Teaching Assistants:

Sreekumar Kuriyedath ( skuriyed@ecs.umass.edu )

Lectures:

(31771) Mondays and Wednesdays, 12:20-1:35, Eng Lab 325

Office hours:

C. Pozrikidis: after each lecture.

Sreekumar Kuriyedath: Thursdays 11:00-12:00 (214 Goessmann).

Required textbook:

Pozrikidis, C., Introduction to Theoretical and Computational Fluid Dynamics.
Oxford University Press (1997).

Recommended textbook:

Pozrikidis, C., Fluid Dynamics: Theory, Computation, and Numerical Simulation.
Second Edition, Springer (2009).

Homework:

A number of problem sets consisting of a combination of theoretical and computational projects will be assigned during the course. Unless specified otherwise, a solution can be done either by hand or by computer. Developing experience on which way is more appropriate and expedient is part of the students' training in this course.

Rules:

While general discussion of the homework problems is allowed, cooperation is strictly prohibited. When you sit down to write the problem solutions and programs please make sure you are alone. Each student is expected to write his/her own computer programs and produce her/his own solutions. Duplicate solutions and slightly different computer codes will be discarded with no regard to original authorship. If one problem of a homework set is found to be duplicate, the whole set will be given zero credit.

Course grade and exams:

The course grade will be based on homework problem solutions (60%), and two midterm exams (20% each).

The midterm exams will be open-book and open-notes. The exams will cover material discussed in the classroom, which may not necessarily be included in the required textbook.

The use of a laptop computer is strictly prohibited during the exams. A programmable calculator can be used, but only for additions, multiplications, and divisions. Make sure to bring the class notes, a calculator, and scratch paper. If you missed a lecture, please make sure that you obtain a copy of the lecture notes.

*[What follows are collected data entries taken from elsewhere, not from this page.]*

ordered Na0.5Li0.5S (space group No. 194); DFT (PBEsol); theoretical bandgap energy: 1.21 eV
scandium oxide (Sc2O3) (space group No. 167), -3% [1-100] uniaxial strain; DFT (PBEsol); strain-induced change in total energy: 7.599 meV per atom; longitudinal stress in uniaxial tension (+) or compression (−): -6.999 GPa
In2Cd (space group No. 139), in the unit cell of Hg2Cd; SCAN; DOS within ~0.2 eV of EF: 0.432 states/eV per atom
zinc silicon nitride (ZnSiN2) (space group No. 156), -1.6% [1-100] uniaxial strain; PET-OMAD-S (machine-learned potential) (remark: without LO-TO splitting); ω_max(Γ): 1007 cm^-1
rutile-type cobalt(II) fluoride; DFT (PBEsol); highest spin moment of any atom: 2.558 Bohr magnetons; vs expt.: ordered moment = 2.57 μB (rutile, powder, for Co, neutron diffraction)
Ti2Pt2GeSi (space group Pmn21); DFT-LDA (remark: doubtful: it includes the strain energy of another functional's geometry); ΔHf: -0.95 eV atom⁻¹
Ga4P2AsSb (space group R3m); PET-OMat-S (machine-learned potential); polycrystalline shear modulus in the Voigt-Reuss-Hill approximation: 36.26 GPa; VRH-averaged elastic modulus E: 90.19 GPa; elastic stiffness c11: 110.2 GPa; elastic stiffness c12: 32.66 GPa; elastic stiffness c13: 29.29 GPa; elastic stiffness c33: 125.3 GPa
perovskite barium stannate; AM05; volume: 14.4 A^3/atom; vs expt.: volume = 13.87 Å³/atom (diffraction)
γ-triphosphorus pentanitride, (001) plane strained biaxially by +2.4%, remaining dimensions unchanged; DFT (PBEsol) (remark: without LO-TO splitting); ω_max(Γ): 1143 cm^-1
TaVF (space group Cm), +1% biaxial strain in the (001) plane; RPBE; DOS within ~0.2 eV of EF: 0.557 states/eV per atom; average Fermi velocity: 3.565 10⁵ m/s
AgNiAl3 (space group No. 156); DFT (PBE); ΔHf: -0.30 eV atom⁻¹
CoPd (space group P3m1), -2.4% uniaxial strain along [0001]; PET-OMat-S (machine-learned potential); volume: 13.2 A^3/atom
First-principles data

compound; symmetry; method; remark; top zone-centre optical mode [cm^-1]
SrLa2Cu6; P6/mmm; PBEsol; without LO-TO splitting; 204
Ag2SrS2; P-3m1; PBEsol; without LO-TO splitting; 261
SnZr3N; Cmcm; PET-OMAD-S (machine-learned potential); without LO-TO splitting; 514
Pb2Sn2SeTe3; R-3m; PET-OMat-S (machine-learned potential); without LO-TO splitting; 135
Pd5Pt2Fe2; C2/m; MACE-MPA-0 (machine-learned potential); without LO-TO splitting; 199
AlNbTi; P63/mmc; PBEsol; without LO-TO splitting; 362
BiCdCsBr6; P312; PET-OMAD-S (machine-learned potential); without LO-TO splitting; 159
TaSc8; I4/mmm; PBEsol; without LO-TO splitting; 221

At the r²SCAN-D4//ωB97X-D3(BJ) level, the oxidative addition reaction RhCl(CO)2 + Si2H6 → Rh(SiH3)2Cl(CO)2 in the gas phase (remark: the same calculation in ωB97M-V missed its lab check on transition metals' reaction enthalpies) shows a H(products) − H(reactants) at 298 K of -123.6 kJ/mol.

Simulation summary

- orthorhombic CdKCl₃ (Pnma, No. 62), (0 1 0) slab, film thickness 6.1 Å: DFT-HSE06 valence band maximum below the vacuum level 8.14 eV
- trigonal MoSnCdO₆ (P312, No. 149), (112̄0) slab, film thickness 10.7 Å: revTPSS valence band maximum below the vacuum level 7.43 eV
- tetragonal TaAlO₄ (I4₁md, No. 109), (1 1 0) slab, film thickness 9.2 Å: DFT-PBE valence band maximum below the vacuum level 7.95 eV
- scheelite VLuO₄, (0 0 1) slab, film thickness 5.5 Å: DFT-PBE valence band maximum below the vacuum level 7.38 eV
- TiCdCl₆, isolated sheet: DFT-r2SCAN valence band maximum below the vacuum level 8.17 eV
- trigonal ordered In₀.₅Ga₀.₅Se (P3m1, No. 156), isolated sheet, 2L: DFT (LDA) (remark: doubtful) valence band maximum below the vacuum level 5.47 eV
- rhombohedral ZnSnSe₂ (R3m, No. 160), isolated sheet, 2L: HSE06@PBE (remark: doubtful) valence band maximum below the vacuum level 5.18 eV
- rhombohedral YNaO₂ (R3̄m, No. 166), (112̄0) slab, film thickness 6.8 Å: DFT-PBE valence band maximum below the vacuum level 4.23 eV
According to r2SCAN, CoFe6Ge [R3m, no. 160] has a computed E_gap of 0.00 eV. According to r²SCAN+rVV10, the (101) surface of Sc4AsTe3 [I4/mmm] has a surface energy of 0.74 J/m2. At the r2SCAN level, Al3CoEr2 [P63/mmc, no. 194] shows an elastic shear modulus of 66 GPa and a Young modulus of 160 GPa. At the r2SCAN level, a C2CaNi(1 1 1) slab [Amm2, no. 38] (without spin polarization) shows a surface energy of 1.31 J/m2. According to r2SCAN, Ba2MoO6Zn [Fm-3m, no. 225] has a cell volume per atom of 13.3 Å3/atom. According to r2SCAN, AgGaMgTe3 [Cm, no. 8] has a computed smallest direct band-gap energy Eg,dir of 0.61 eV. At the r2SCAN level, the (100) surface of CaTe [Pm-3m] shows a VBM depth below vacuum of 5.80 eV. In the lab, WP (Pnma) shows a density of 12.06 g/cm³ (MnP type, direct density measurement). At the r2SCAN level, orthorhombic tungsten phosphide shows a calculated density of 12.28 g cm⁻³, a formation energy ΔEcp relative to the most competing phases of 32 meV per atom, an E_coh per atom of 6.07 eV per atom and a Fermi-level density of states of 0.37 per eV per atom.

Computed values

MgZn3S2Te2 in P3m1, neutral Te vacancy (site 1 of 4), 48-atom cell, from the pure elements
functional: PET-OMat-S (machine-learned potential)
defect formation energy: 2.8 eV

TiRu₃O₈ in P2/m, neutral oxygen vacancy defect (site 2 of 4), 48-atom cell, from the pure elements
functional: r2SCAN+D3(BJ)-ATM
defect formation energy: 3.2 eV

Au₃In₄ in C2/m, neutral gold self-interstitial, 28-atom cell, Au-rich
functional: r2SCAN+D3(BJ)
remark: doubtful: it includes the strain energy of another functional's geometry
defect formation energy: 0.2 eV

PbCdSe₂ in R3m, neutral cadmium vacancy defect, 28-atom cell, from the pure elements
functional: rVV10
remark: doubtful
defect formation energy: 2.6 eV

| crystal | symmetry | system | functional | height of N above the film's highest atom [Å] | shortest distance from adsorbed N to Al [Å] |
|---|---|---|---|---|---|
| Al3Sc | Pm-3m | free-standing 0.72 nm thick (110) film, 5 atomic layers, both faces Al-terminated, with 4.2 N atoms/nm² adsorbed in an ordered layer on the top face | r²SCAN | 0.28 | 1.75 |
At the PBE0@PBE level, Mg2CdZnO4 in P4mm, no. 99 shows a theoretical direct gap E_g,dir of 4.369 eV.
At the B3LYP level, cubic Li3Sb ((111) biaxial strain, ε = -1.2%) shows a theoretical direct gap E_g,dir of 3.602 eV. In the lab, Li3Sb (Fm-3m) shows a smallest direct gap of 3.1 eV (film, optical).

Course plan, reading and problem assignment:

Reading
assignment 		Problem
assignment 		Lecture plan
Week 1 Wed Sept 09 Appendix A First
Solutions		 -
Week 2 Mon Sept 14 - - -
Wed Sept 16 - - -
Week 3 Mon Sept 21 - - -
Wed Sept 23 - - -
Week 4 Mon Sept 28 - Second First set due
Wed Sept 31 - - -
Week 5 Mon Oct 05 - - -
Wed Oct 07 - - -
Week 6 Mon Oct 12 - - University holiday
Tue Oct 13 - -
Wed Oct 14 - Third Second set due
Week 7 Mon Oct 19 - - -
Wed Oct 21 - - First mid-term exam
Week 8 Mon Oct 26 - - -
Wed Oct 28 - - -
Week 9 Mon Nov 02 - Fourth Third set due
Wed Nov 04 - - -
Week 10 Mon Nov 09 - - -
Wed Nov 11 - - University holiday
Week 11 Mon Nov 16 - Fifth Fourth set due
Wed Nov 15 - - -
Week 12 Mon Nov 23 - - Second mid-term exam
Wed Nov 25 - - -
Week 13 Mon Nov 31 - - Fifth set due
Wed Dec 02 - - -
Week 14 Mon Dec 07 - - -
Wed Dec 09 - - Sixth set due

Class messages

(in reverse chronological order)

| Please pay attention to the following class policy:

Duplicate solutions and slightly different computer codes will be discarded with no regard to original authorship. If one problem of a homework set is found to be duplicate, the whole set will be given zero credit. If you cannot find your graded homework, this means that it was kept as a duplicate solution.